[Your instructions]:
According to the supplied text on technical SEO, what does any good technical SEO strategy begin with?

[Supplied text]:
= = = =

What is Technical SEO?
Technical SEO refers to optimizations to a website and server which help search engines crawl and index pages more effectively. The result is improvements in organic rankings, clicks, traffic, and — for ecommerce brands — sales and revenue. These optimizations are a bit behind the scenes, but work to fuel your site's organic growth.
Any good technical SEO strategy begins with figuring out your site's existing weak spots and opportunities for improvements, and that starts with a technical SEO audit by an experienced SEO agency.
Technical SEO vs. On-Page SEO vs. Off-Page SEO
The world of SEO and the tasks related to optimization can be broken down into 3 main parts: technical SEO, on-page SEO, and off-page SEO. All three are important for a strong and effective SEO strategy.
Let's briefly cover what each means.
Technical SEO
Technical SEO is largely within your control as a site owner. That said, certain website providers may limit access to some technical SEO optimizations, making it more difficult to customize your site as needed for optimal SEO.
It's essential to understand the capabilities and limitations of your site's setup so you can make better decisions on which hosting providers and platforms work best for your site's goals. Even with access to many of the areas you would need to optimize for technical SEO, it's still pretty difficult to master without experience, which is why we always recommend partnering with qualified technical SEO experts.
On-Page SEO
On-page SEO refers to the content you deliver to the search engines when you publish it. This tells the search engines what your page is about. It includes your headings, content, images, alt text, meta tags, URLs, and linking. You have the most control over this facet of SEO because it is literally everything you create on your site. When you publish a blog post or edit content on a product page, that is on-page SEO.

= = = =

[Listed entries]:
First-principles data

S1 Se1 Te2 Zr2 in P3m1, no. 156, -1% uniaxial strain along [11-20] / rVV10 / electronic DOS in a window of about ±0.2 eV centered on the Fermi energy: 0.251 states/eV per atom / E(ε) − E(0): 0.697 meV per atom / applied uniaxial stress (σ > 0 for tension): -0.776 GPa
ordered YHg$_{0.75}$Zn$_{0.25}$ in P4/mmm, no. 123, at 8 GPa / HSE06 / electronic DOS in a window of about ±0.2 eV centered on the Fermi energy: 0.580 states/eV per atom
Ag1 Ni5 in P4/mmm, no. 123, on the lattice of Pd5Ag / LDA (remark: doubtful: a control may not isolate what it is meant to, or may not be quite as described) / electronic DOS in a window of about ±0.2 eV centered on the Fermi energy: 1.795 states/eV per atom / spin polarization near E$_F$: -77.97 % / maximum atom-resolved spin moment: 0.710 μ_B
Hf1 Se1 Te1 in C2/m, no. 12, -1.5% biaxial strain in the (100) plane / r2SCAN / electronic DOS in a window of about ±0.2 eV centered on the Fermi energy: 0.085 states/eV per atom
As1 Mo6 Si1 in Pm$\bar{3}$, no. 200 / r2SCAN-L / electronic DOS in a window of about ±0.2 eV centered on the Fermi energy: 0.504 states/eV per atom
As1 Ba1 F1 in Cmcm, no. 63, +1% biaxial strain in the (001) plane / LDA (remark: doubtful) / electronic DOS in a window of about ±0.2 eV centered on the Fermi energy: 0.170 states/eV per atom
ordered Sn$_{0.5}$Ge$_{1.5}$C in Cm, no. 8, at 2 GPa / PBEsol / electronic DOS in a window of about ±0.2 eV centered on the Fermi energy: 0.334 states/eV per atom
Zr5TiSn2 in I4/mmm, +3% shear strain between [001] and [110] / PBEsol / electronic DOS in a window of about ±0.2 eV centered on the Fermi energy: 1.230 states/eV per atom / E(ε) − E(0): 4.391 meV per atom / shearing stress: 2.233 GPa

= = = =

[Result for this task]:
Figuring out your site's existing weak spots and opportunities for improvements.